2 Responses to “Help a Mom With Potty Training”

  1. Lori on July 29th, 2009 11:57 pm

    I am also currently potty training twins, and it is a challenge! I tried on and off when they were two years old, but they just really didn’t get it. They’d go once or twice, but not on their own. Now they have just turned three and so I figured I’d get serious and work on it. It’s been a few weeks, and we’re finally starting to see some progress.

    I first started out with the naked thing outside, and it didn’t really seem to help. So then I told them they were going to wear “big boy pull-up underwear.” I started out with the incentive….a tortilla chip or chocolate covered raisin if they went potty. They would go pee IF I reminded them. But they would poo in the pull-up, which is a mess (the pull-ups leak if it’s a lot). Then I thought maybe they’d be better if I just put them in underwear. That lasted for about 4 day of them peeing in the potty when I reminded them, but pretty much always pooing in the underwear. Yes, I just threw some of those undies away. I didn’t feel like dealing with it!

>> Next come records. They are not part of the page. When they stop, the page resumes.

Relaxed point defects in AsCd2Br3Cs2 (P-4m2)

Each is one defect in a periodic cell, named by the atoms that it adds and removes. Nearby atoms may have rearranged, and its site needn't be the most stable one. Unless it was free, the lattice is the bulk crystal's, which may come from another functional.

One Br vacancy (As6Br17Cd12Cs12, charge +1), relaxed in r2SCAN+rVV10:
47
Lattice="4.4472 -8.8945 0 8.8945 8.8945 0 0 4.4472 14.1385" pbc="T T T"
As 4.438 -4.383 0.005
As 8.885 -4.388 0.023
As 4.45 -0.065 0.001
As 8.901 8.835 0.009
Cd 4.036 -6.67 0.948
Cd 4.853 2.219 0.951
Cd 8.896 2.232 1.174
Cd 4.441 -2.223 1.333
Cd 8.932 -2.18 1.269
Cd 8.859 6.635 1.27
Br 6.675 -2.306 3.097
Br 2.209 -2.134 3.099
Br 6.711 2.224 3.068
Br 11.076 2.23 3.069
Br 6.672 6.676 3.096
Cs 4.349 -4.401 5.031
Cs 4.545 -0.039 5.033
Cs 8.884 0.003 5.017
Cs 4.527 4.488 5.032
Cs 8.903 4.451 5.024
Cs 8.812 8.863 5.042
Br 2.226 2.228 6.779
Br 6.677 -2.237 7.107
Br 6.674 2.229 7.083
Br 11.116 2.229 7.079
Br 6.673 6.672 7.107
Br 11.109 6.694 7.098
Cs 4.439 -4.43 9.151
Cs 4.431 0.008 9.16
Cs 8.902 -0.008 9.155
Cs 4.464 4.453 9.165
Cs 8.89 4.457 9.182
Cs 8.898 8.876 9.184
Br 11.124 2.223 11.04
Br 2.217 2.273 11.026
Br 6.671 -2.219 11.101
Br 6.678 2.175 11.075
Br 6.656 6.661 11.133
Br 11.136 6.681 11.129
Cd 6.667 -0.045 12.926
Cd 2.217 0.098 12.887
Cd 6.678 4.351 12.894
Cd 11.123 4.381 12.895
Cd 2.225 4.502 12.915
Cd 6.658 8.962 12.899
As 8.898 4.445 14.124
As 8.89 8.909 14.116

One Br vacancy (As6Br17Cd12Cs12, charge -1), relaxed in r2SCAN+rVV10:
47
Lattice="4.4472 -8.8945 0 8.8945 8.8945 0 0 4.4472 14.1385" pbc="T T T"
As 8.884 0.016 0.016
As 8.903 4.445 0.009
As 4.459 -8.672 0.077
As 4.451 -4.611 0.138
As 4.435 0.175 0.145
As 4.435 4.224 0.103
Cd 8.866 -2.311 1.033
Cd 4.443 -2.219 0.958
Cd 8.924 6.77 1.035
Cd 8.898 2.232 1.294
Cd 5.262 -6.659 1.582
Cd 3.589 2.213 1.59
Br 6.69 -2.261 3.003
Br 2.195 -2.174 3.008
Br 6.674 6.68 2.98
Br 6.678 2.23 3.058
Br 11.119 2.227 3.06
Cs 4.489 -0.024 4.847
Cs 4.405 -4.412 4.853
Cs 8.894 -0.003 4.896
Cs 4.49 4.475 4.871
Cs 8.898 4.46 4.896
Cs 8.854 8.878 4.886
Br 2.228 2.23 6.827
Br 2.231 -2.212 7.045
Br 6.671 -2.228 7.026
Br 6.671 6.675 7.045
Br 6.663 2.226 7.081
Br 11.132 2.23 7.087
Cs 4.469 -0.004 9.138
Cs 4.431 4.455 9.136
Cs 8.899 8.911 9.147
Cs 4.466 -4.458 9.158
Cs 8.882 0.02 9.182
Cs 8.902 4.422 9.164
Br 6.677 -2.222 11.048
Br 6.683 6.673 11.027
Br 11.111 6.668 11.023
Br 2.251 2.194 11.052
Br 11.127 2.22 11.131
Br 6.64 2.265 11.115
Cd 2.265 -0.098 12.987
Cd 6.661 0.059 13.007
Cd 2.238 4.396 12.991
Cd 11.138 4.517 12.99
Cd 6.624 4.55 12.999
Cd 6.641 8.821 12.999

One Br vacancy (As6Br17Cd12Cs12, atomic moments summing to 0.4 μB), relaxed in r2SCAN+rVV10:
47
Lattice="4.4472 -8.8945 0 8.8945 8.8945 0 0 4.4472 14.1385" pbc="T T T"
As 8.906 0.059 0.049
As 8.889 4.401 0.04
As 4.444 -4.503 0.079
As 4.443 0.068 0.088
Cd 5.069 -6.715 1.208
Cd 4.434 -2.219 1.163
Cd 8.849 -2.213 1.16
Cd 3.75 2.265 1.216
Cd 8.936 6.669 1.165
Cd 8.904 2.233 1.38
Br 6.677 6.681 3.006
Br 6.674 -2.289 3.059
Br 2.207 -2.149 3.072
Br 6.677 2.24 3.074
Br 11.141 2.219 3.077
Cs 4.37 -4.417 4.947
Cs 4.525 -0.007 4.914
Cs 4.53 4.489 4.938
Cs 8.896 0.008 4.97
Cs 8.905 4.448 4.974
Cs 8.817 8.859 4.978
Br 2.23 2.231 6.79
Br 6.673 -2.228 7.046
Br 2.225 -2.213 7.076
Br 6.674 2.232 7.095
Br 11.128 2.225 7.123
Br 6.669 6.677 7.081
Cs 4.472 -0.024 9.096
Cs 4.425 4.477 9.097
Cs 4.463 -4.468 9.167
Cs 8.879 0.034 9.193
Cs 8.911 4.443 9.177
Cs 8.884 8.888 9.17
Br 2.28 2.144 11.006
Br 6.672 -2.221 11.081
Br 6.607 2.323 11.075
Br 6.65 6.68 11.062
Br 11.143 6.659 11.059
Br 11.124 2.218 11.158
Cd 2.302 4.311 12.848
Cd 6.603 0.146 12.869
Cd 2.222 -0.127 12.968
Cd 11.139 4.499 12.994
Cd 6.673 4.581 12.988
Cd 6.645 8.83 13.005
As 8.815 -0.017 14.134
As 0.083 4.455 14.105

    So, I started thinking they were never going to get it. I put them back in the pull-ups. But, today we’ve had a break through! We normally don’t really have sweets, but I got desperate. I bought some cupcakes. I let the kids look at them, smell them, we talked about them, etc. The incentive is……both twins and my older son can have a cupcake IF one of the twins goes poo in the potty. They were thrilled. So, after lunch, one of the twins announced he needed to go to the bathroom, and then just walked in and went. So everyone was thrilled, and they all got a cupcake. The same twin went poo again in the evening. I just walked by the bathroom and there he was sitting on the potty (we just use the regular toilet with a potty seat on it) . I asked them if they wanted a popsicle instead, and they all did. So, basically you need a really great incentive for them to get serious.

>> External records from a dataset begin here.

Relaxed structures from a DFT study of CF4 adsorbed on bare amorphous InGaZnO4

They can include metastable forms and reference structures, such as a clean host or a free molecule. Learned potentials proposed many of the starting structures, and made any amorphous part.

A slab (CF4Ga12H6In12O51Zn12), relaxed in r2SCAN+rVV10 with the first 49 atoms held:
98
Lattice="10.829 0 0 0.3179 10.7511 0 0 0 28" pbc="T T F"
H 6.159 1.301 5.038
H 9.985 6.903 5
O 6.706 1.677 5.732
H 1.831 8.44 5.737
O 10.09 6.826 5.95
H 6.772 5.285 6.134
O 8.868 9.608 6.05
O 2.513 8.651 6.381
H 3.297 10.146 6.561
Zn 3.717 7.121 6.902
Zn 6.086 3.032 7.03
O 6.423 4.947 6.963
O 2.601 5.678 7.016
In 7.698 0.346 7.124
Zn 0.766 6.134 7.088
Ga 9.493 8.29 7.071
O 3.888 10.652 7.162
O 5.386 7.717 7.442
O 4.489 2.702 8.114
O 0.259 7.92 8.051
O 1.716 3.176 8.243
Zn 1.709 9.127 8.236
Ga 4.83 9.322 8.173
O 7.258 2.042 8.269
In 2.622 1.39 8.402
H 9.552 5.044 8.396
O 10.501 5.272 8.447
O 8.415 7.617 8.45
O 6.345 10.305 8.376
In 3.377 4.463 8.578
In 6.727 6.307 8.645
O 9.246 10.389 8.787
O 0.994 0.127 8.881
O 3.435 8.629 9.243
In 5.629 1.426 9.6
O 8.09 4.944 9.619
O 4.987 5.459 9.582
Ga 10.218 0.599 9.681
O 9.913 2.411 9.734
Zn 8.079 2.971 9.749
In 10.23 7.105 9.838
In 7.68 9.351 9.783
In 0.573 3.853 9.89
O 3.678 0.929 10.12
O 2.184 5.177 10.183
Zn 4.381 7.154 10.381
O 6.287 7.765 10.385
O 6.467 2.804 10.964
Zn 2.419 8.977 10.968
O 6.564 0.067 11.005
O 0.615 8.412 10.981
O 10.431 5.525 11.19
O 8.835 8.293 11.178
Zn 5.693 4.553 11.289
O 1.505 2.468 11.409
Ga 8.695 5.001 11.422
O 9.99 0.29 11.531
Ga 2.921 1.267 11.797
O 3.231 7.312 11.916
Ga 7.112 7.514 12.12
Ga 10.217 9.248 12.067
In 2.368 5.391 12.226
O 7.149 5.662 12.16
O 9.023 3.418 12.303
O 2.869 10.26 12.29
In 10.662 2.046 12.626
O 4.26 4.57 12.602
In 6.387 1.172 12.675
O 4.347 1.688 12.897
O 5.778 8.384 13.244
Zn 3.887 8.479 13.354
O 8.345 7.825 13.553
O 1.209 4.713 13.809
O 6.539 2.89 13.931
Ga 4.698 3.29 13.853
O 10.679 9.583 13.855
O 1.381 1.505 14.001
Ga 8.278 3.384 14.032
Zn 1.882 10.413 14.007
O 7.453 10.624 14.225
O 9.389 1.939 14.378
Zn 9.008 0.102 14.45
Ga 7.024 8.872 14.534
O 2.508 8.738 14.668
O 8.854 4.947 14.834
Zn 0.818 8.048 14.818
Ga 8.585 6.804 15.093
In 1.952 3.081 15.223
Ga 10.746 5.042 15.163
O 3.901 3.329 15.437
O 10.44 6.848 15.478
O 7.402 7.848 15.993
O 0.488 3.852 16.354
F 9.735 10.474 16.756
F 0.461 0.793 16.963
C 10.097 0.628 17.516
F 9.43 1.746 17.542
F 10.229 0.126 18.721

    Also another tip that I started using…..look at the character on the pull-up…..they have Diego on them, and say, “oh, don’t go pee on Diego.” They seemed to take that kind-of seriously too.

    I’m still reminding them to go pee, but they are getting better each day (and they forgot about asking for a treat after going pee now). I think it is more difficult with twins, in general. My first son potty trained in a day, a month before he turned 3 years old.

    Also, I just read in a magazine that the national average age of potty training a boy is 3 years and 3 months and for a girl it’s 3 years. So don’t beat yourself up over it. Two years old is pretty early for twins.

    Good luck!

  2. Emily on July 31st, 2009 1:40 pm

    My first thought is, wait until next summer when they will be more ready (if they’re ready, they’ll do it no matter how stubborn they are on other issues).

    If you don’t feel that is an option, I know of one mother in our church who used the “Potty Training in One Day” method years ago. None of her 3 kids took longer than a week to “get it”. She says the trick is to take off the diapers and never put them back on. ;) I know there’s a more modern-day, fun version of that in a book called “The Potty Party” or something like that.